Saudi women asked to drive cars on Oct 26

New campaign to press for lifting ban on female driving

A Saudi female activist has urged women in the conservative Gulf Kingdom to defy social barriers and drive cars on October 26 to push the country’s authorities to lift an age-long ban on female driving, newspapers reported on Monday.

Lujein Al Hadoul, a female activist who is on a government scholarship abroad, went online on her social network page to appeal for all Saudi women to respond to her call and described men who are opposed to women driving cars as ‘oppressors’.

“This is a new campaign to press for our right to drive cars. I call on all Saudi women to participate in previous campaigns to join us and drive cars on October 26,” she said in a brief YouTube film published in the Saudi daily Arar News.

“That day is our new chance to drive cars. As for those men who try to stop women from driving, they are oppressors because there is no religion or law banning this.”

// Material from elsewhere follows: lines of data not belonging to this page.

At the r²SCAN level, mode I cleavage on (111) in Cu (copper) [No. 225] (cut across the 2.06 Å interlayer gap) shows a density of broken bonds of 54.3 per nm² and a longitudinal elastic stiffness along the plane's normal of 285 GPa.
At the r²SCAN level, an ordered alloy with Ga substituting for 1 of 16 Si atoms in Si (elemental silicon) [No. 227] (charge-neutral Si15Ga cell with F-43m symmetry) shows a mean lattice constant a (of the host's cell) of 5.456 Å and a volume change per Ga atom (from the pure host) of 2.9 Å³.
At the ωB97M-V//ωB97X-D3(BJ) level, gaseous W(CO)4 (name: tetracarbonyltungsten) shows a root-mean-square radius of the extra electron's orbital in the relaxed anion of 2.2 Å.
According to rev-vdW-DF2, subsurface interstitial O under the Rh(100) surface (the most weakly bound atom of an adsorbed layer of 10.4 O atoms/nm² (6 per cell), with the others left on the surface, most stable site 2.15 to 4.3 Å deep) (remark: the layer reconstructs the surface, and other reconstructions may be lower) has a vibrational frequency of O in the fixed host (lowest of three modes) of 533 cm⁻¹, a vibrational frequency of O in the fixed host (middle of three modes) of 571 cm⁻¹ and a vibrational frequency of O in the fixed host (highest of three modes) of 580 cm⁻¹.
According to transition-state theory on optB88-vdW//r2SCAN+rVV10, the reaction O-H* + Hf(MeCp)2Me2 → O-Hf(MeCp)2Me* + CH4 (Hf(MeCp)2Me2 = dimethylbis(methylcyclopentadienyl)hafnium) at a full inhibitor layer of bis(dimethylamino)dimethylsilane (bound by SiMe2(NMe2)2 + H* → SiC4H12N* + C2H7N; 2.1 per nm²), less one molecule per cell, on a-SiO2 slab with 4.1 surface OH per nm² (supercell area 1.45 nm², p_gas = 10 Pa) (remark: not checked against measurements; one patch of a glass that a learned potential made; the reference layer relaxed to a lower form; the slab has a lower form; with estimated vibrations) has a Arrhenius activation energy of the reaction from the adsorbed state (250 °C) of 0.87 eV, a log10 of the rate constant of the reaction from the adsorbed state in s⁻¹ (250 °C) of 3.5, a log10 of the reverse rate constant in s⁻¹ (250 °C) of -9.1 and a log10 of the reaction probability per collision (250 °C) of -4.1.
At the rev-vdW-DF2 level, CHOH adsorbed on Si-terminated CoSi2(111) shows a net Bader charge on the adsorbate of -0.64 e, a work function change on adsorption (one adsorbate per 1.12 nm²) of -0.03 eV and a highest harmonic wavenumber of the adsorbate of 3508 cm-1.
According to r²SCAN, a C substitutional on O adjacent to H in an interstitial position in bixbyite indium sesquioxide [No. 206] (charge +1, C1 symmetry, atom: the defect's H, with 1 C and 1 In as neighbours) has a single-atom (Einstein) wavenumber (stiffest axis, with all other atoms held) of 2753 cm-1, a single-atom (Einstein) wavenumber (middle axis, with all other atoms held) of 1172 cm-1 and a single-atom (Einstein) wavenumber (softest axis, with all other atoms held) of 893 cm-1.
At the rev-vdW-DF2//r2SCAN+rVV10 level, the reaction Hf* + 4 F* + 3 HBr(g) → Hf vacancy + HfFBr3(g) + 3 HF(g) at a top Hf atom (originally bonded to 6 F) on amorphous-phase HfOF2 (cell area 1.39 nm²) (remark: r2SCAN+rVV10 missed its lab check on which materials etch; one site of one small amorphous model) shows an overall reaction energy per atom removed of 2.91 eV.
At the r2SCAN+rVV10//rev-vdW-DF2 level, the surface step CH3C(C)C(CH2)CH3(ads) → CH3C(C)C(CH)CH3(ads) + H(ads) on CsCl-structured RuSi(110) with mixed Ru/Si termination (remark: the same calculation in rev-vdW-DF2 missed its lab check) shows an activation barrier from the adsorbed reactant of 0.72 eV.
At the LAK on r2SCAN geometries level, an H on metal at an O vacancy holding one H (charge -1; with two electrons trapped on metals) in amorphous InGaZnO4 (cooled at 3 K/ps) (remark: such values missed their lab check, which had only other elements; a learned potential made the glass; some sites may ionize in a larger cell; some sites include a lasting rearrangement of the glass; most sites are probably less stable than at charge +1) shows a size of the quadrupole coupling C_Q of ²H (mean over the 4 sites where it's bonded to 2 In) of 0.057 MHz and a size of the quadrupole coupling C_Q of ²H (mean over the 3 sites where it's bonded to 1 In and 1 Zn) of 0.057 MHz.
At the CCSD(T)//PBE0-D3(BJ) level, the gas-phase reaction V(NtBu)(NMe2)3 → V(NtBu)H(NMe2)2 + MeN=CH2 (remark: not checked against measurements) shows a reaction enthalpy at 298 K of 177.3 kJ/mol.
According to HSE06 on r2SCAN+rVV10 geometries, Pca2₁ ZrO2 with 6.25% Sr on cation sites, compensated by vacancies on 3.12% of O sites (0 GPa, one Zr30Sr2O62 quasirandom supercell, lowest of the unconstrained ferroelectric switching paths found, 32 formula units) has a calculated band gap (at the transition state) of 5.19 eV.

Saudi women defied the ban in 2011 and campaigned for a decision to allow women to drive. Many of them took to the street and drove cars, triggering anger among Saudi male hardliners who are strongly opposed to female driving.

Saudi female activist Manal Al Sharif, one of the campaign leaders in 2011, hit headlines after she was briefly jailed when she was caught driving.

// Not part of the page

DFT results

r²SCAN (our DFT code, on VASP's structure) run on P-for-Si substitution in layer 2 of a-Co0.50Si0.50/Si interface sample 1 (site 2, NN: 1 Co + 4 Si) finished: energy of segregation from the bulk = -0.79 eV, ΔSBH for electrons = -0.130 eV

In recent comments, Al Sharif said Saudi women must push ahead with their “struggle” to achieve all their rights not only driving cars.

“The question should not be whether women will be allowed because the Saudi government will never give away rights just like that,” she said.

“The question should be: will women take the right to drive... my answer is yes, that right and bigger.. if they understand what led to losing their rights and stopped accepting their rights to being used by the system to please certain group of people in Saudi Arabia and here I mean religious establishment.

“It's up to women not them. Women don't realise that yet. Once they do, they will win the struggle and set their own rules that everyone shall respect.”

Saudi officials say it is up to Kingdom Abdullah to issue a decision ending the ban, which they attribute to social barriers in the country of 29 million people.